Task statement → According to the chapter on the power method and inverse iteration below, who proposed inverse iteration, and in what year?

Chapter 19: Power Method and Inverse Iteration

Iterative Eigenvalue Algorithms

1. Introduction and Motivation

There are two broad approaches to numerically solving the eigenvalue problem $A\mathbf{v} = \lambda \mathbf{v}$ for an $N \times N$ matrix $A$.

  1. Methods that compute all eigenvalues simultaneously: the QR algorithm (Chapter 18)
  2. Iterative methods that selectively compute specific eigenvalues: the power method and its variants

This chapter covers approach (2) in detail. The power method is the most fundamental technique for finding the eigenvalue of largest absolute value, and inverse iteration is a variant that can efficiently find the eigenvalue closest to any target value.

Historical Note

The power method was systematized by Richard von Mises in 1929. It is also known as the power iteration or Von Mises iteration.

Historical background

The power method was systematized in 1929 by R. von Mises and H. Geiringer in Praktische Verfahren der Gleichungsauflösung. von Mises -- also known for his work in probability and fluid dynamics -- gave one of the first systematic algorithms for eigenvalue computation.

Inverse iteration was proposed by H. Wielandt in 1944 and later refined with error analysis and practical-implementation details by J. H. Wilkinson during 1958-1965. It is the standard eigenvector solver in LAPACK today.

Rayleigh quotient iteration derives from the Rayleigh quotient of J. W. Strutt, 3rd Baron Rayleigh (1842-1919). A. M. Ostrowski rigorously proved its cubic convergence for symmetric matrices in a series of papers in 1958-1959.

2. Power Method

2.1 Prerequisites

Prerequisites for the Power Method

  1. $A$ is diagonalizable (the eigenvectors form a basis for $\mathbb{R}^N$ or $\mathbb{C}^N$).
  2. When the eigenvalues are ordered by absolute value, the dominant eigenvalue is unique: $$|\lambda_1| > |\lambda_2| \geq |\lambda_3| \geq \cdots \geq |\lambda_N|$$
  3. When the initial vector $\mathbf{x}^{(0)}$ is expanded in the eigenvector basis $$\mathbf{x}^{(0)} = c_1 \mathbf{v}_1 + c_2 \mathbf{v}_2 + \cdots + c_N \mathbf{v}_N$$ the coefficient satisfies $c_1 \neq 0$.

Dataset extract →

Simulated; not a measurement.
{"formula": "CaUO2(SeO3)2", "space_group": "P-1", "property": "spin–orbit splittings at the band edges", "method": {"name": "r²SCAN with spin–orbit coupling", "program": "dft", "known_error": "In our tests on 11 semiconductors with no atom heavier than tellurium, r²SCAN's split-off energies were typically 5% under the measured ones (in Carrier and Wei, arXiv:cond-mat/0403409), while its gaps are usually too narrow, and its spin splittings have had only one test against measurement (Sakano et al., arXiv:1205.3005)."}, "notes": ["The bands, and so the gap, were made self-consistent with spin–orbit coupling, with no atom moved.", "The crystal has an inversion, which with time reversal keeps every level twofold, so no band's spins are split.", "Coordinates of k are in the reciprocal axes of the conventional cell.", "The remaining notes are on the crystal's structure and ground state.", "Where empty 5f levels set the gap, that in r²SCAN can be far narrower than a hybrid functional's, and we haven't tested it against measurement.", "With spin–orbit coupling a gap in r²SCAN is usually too narrow, so it needn't be nearer the real one than the gap without."], "values": {"r²SCAN_gap_without_the_coupling_eV": 2.19, "r²SCAN_gap_with_the_coupling_eV": 2.0, "valence_top_at": "near k = (0.17, 0.25, −0.6)", "conduction_bottom_at": "zone-boundary point k = (0.5, −0.5, 0)", "valence_spin_splitting_meV": 0, "valence_spin_splitting_coefficient_α_eV_Å": 0, "conduction_spin_splitting_meV": 0, "conduction_spin_splitting_coefficient_α_eV_Å": 0}, "structure": {"cell": {"a": 5.568, "b": 6.671, "c": 11.058, "alpha": 103.59, "beta": 93.37, "gamma": 110.81}, "sites": [["Ca", "2i", 0.1712, 0.2474, 0.4368], ["U", "2i", 0.3332, 0.7391, 0.8317], ["Se", "2i", 0.1836, 0.1864, 0.8734], ["Se", "2i", 0.2373, 0.7047, 0.3521], ["O", "2i", 0.0527, 0.6503, 0.9055], ["O", "2i", 0.0572, 0.5184, 0.6489], ["O", "2i", 0.1725, 0.9798, 0.7456], ["O", "2i", 0.1779, 0.9031, 0.4558], ["O", "2i", 0.389, 0.4174, 0.8406], ["O", "2i", 0.3905, 0.1781, 0.2503], ["O", "2i", 0.3877, 0.1265, 0.9701], ["O", "2i", 0.4281, 0.6234, 0.4353]], "relaxed_in": "r²SCAN", "starting_structure": "a calculated one from the Materials Project"}, "ground_state": {"method": "r²SCAN", "program": "dft", "energy_above_hull_meV_per_atom": 0, "magnetic_order": "none"}, "notes_on_the_results": {"notes": ["Without the coupling, neither edge is a threefold level that lies clear of the other bands, so no split-off energy is given."]}, "run_times": {"this_property": ["r²SCAN+SOC single point with band energies (24 atoms, 24 k-points, with a search for the band edges over many further k-points): 24 min on 16 vCPUs (AMD EPYC)."]}}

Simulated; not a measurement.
{"formula": "C8H4CuN4NiS4", "space_group": "P4_2/mmc", "property": "plasma frequency and Fermi velocity", "method": {"name": "r²SCAN+rVV10", "program": "The DFT code and BoltzTraP2 26.3.1", "known_error": "In our tests on 28 metals, its plasma frequencies missed the measured ones by 13% in the median and were mostly too high, most of all in the magnets Fe and FeSn, at 1.7 and 2.6 times the measured."}, "notes": ["BoltzTraP2 interpolated the bands from 90 irreducible k-points. The sums over the Fermi surface are at 300 K, without spin–orbit coupling. The plasma frequency is Drude's, unscreened. All electrons are taken to have one mean free path λ, which isn't calculated. Correlations that make electrons heavier are left out.", "These are the figures of the magnetic order that is given, and can change much with that order.", "The remaining notes are on the crystal's structure and ground state.", "Without a U, r²SCAN+rVV10 can turn an insulating salt or complex with moments into a metal.", "r²SCAN+rVV10 can give a metal moments that are too large, or that the real one lacks, and can choose the wrong order."], "caution": "The crystal's structure or ground state is in some doubt; see the notes after the results.", "values": {"plasma_frequency_eV": 0.35, "rms_fermi_velocity_1e5_m_per_s": 0.99, "resistivity_times_mean_free_path_1e-16_ohm_m2": 430, "lowest_plasma_frequency_eV": 0.32, "highest_plasma_frequency_eV": 0.42, "resistivity_times_mean_free_path_along_best_axis_1e-16_ohm_m2": 423, "resistivity_times_mean_free_path_along_worst_axis_1e-16_ohm_m2": 433, "spin_polarisation_of_current_percent": -38}, "structure": {"cell": {"a": 6.797, "c": 16.152}, "sites": [["Cu", "2e", 0, 0, 0.25], ["Ni", "2c", 0, 0.5, 0], ["C", "8o", 0, 0.399, 0.3285], ["C", "8o", 0, 0.395, 0.1853], ["N", "8o", 0, 0.2961, 0.2569], ["H", "8o", 0, 0.3154, 0.3853], ["S", "8o", 0, 0.273, 0.0927]], "relaxed_in": "r²SCAN+rVV10", "starting_structure": "a measured one from the Crystallography Open Database"}, "ground_state": {"method": "r²SCAN+rVV10", "program": "dft", "energy_above_hull_meV_per_atom": 255, "magnetic_order": "ferromagnetic", "kind_of_order_is_decided_in_this_method": false}, "notes_on_the_results": {"notes": ["The plasma frequency is 0.32 eV in the ab plane and 0.42 along c, with a root mean square of 0.35.", "The resistivity times λ is 433 × 10⁻¹⁶ Ω m² in the ab plane and 423 along c, with a harmonic mean of 430.", "The mean plasma frequency is 0.20 eV for the majority spin and 0.29 eV for the minority spin, which add in squares. In these sums the two spins have 0.02 and 0.07 states per eV and atom, with root-mean-square velocities of 1.22 and 0.93 × 10⁵ m/s. With one relaxation time, the current's spin polarisation is 38%, in favour of the minority spin.", "The remaining notes are on the crystal's structure and ground state.", "The magnetic order is undecided, since the lowest states are too close to rank with confidence.", "The ground state's Fermi level lies about 0.3 eV below a gap of about 0.7 eV, with 2 holes between them for every 44 atoms."]}, "run_times": {"this_property": ["r²SCAN+rVV10 single point with band energies, 5 runs (44 atoms, 150 k-points, spin-polarised): from 60 s (bands at 18 k-points) to 6.1 min (bands at 320 k-points) on 16 vCPUs (AMD EPYC), summing to 13 min.", "BoltzTraP2, band interpolation and Boltzmann transport, 3 runs (44 atoms, 6 bands): from 2 s (40 irreducible k-points) to 3 s (18 irreducible k-points) on 4 vCPUs (Intel Xeon), summing to 7 s.", "Together these used 3.4 vCPU-hours."]}}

Answer to the exercise → H. Wielandt proposed it in 1944.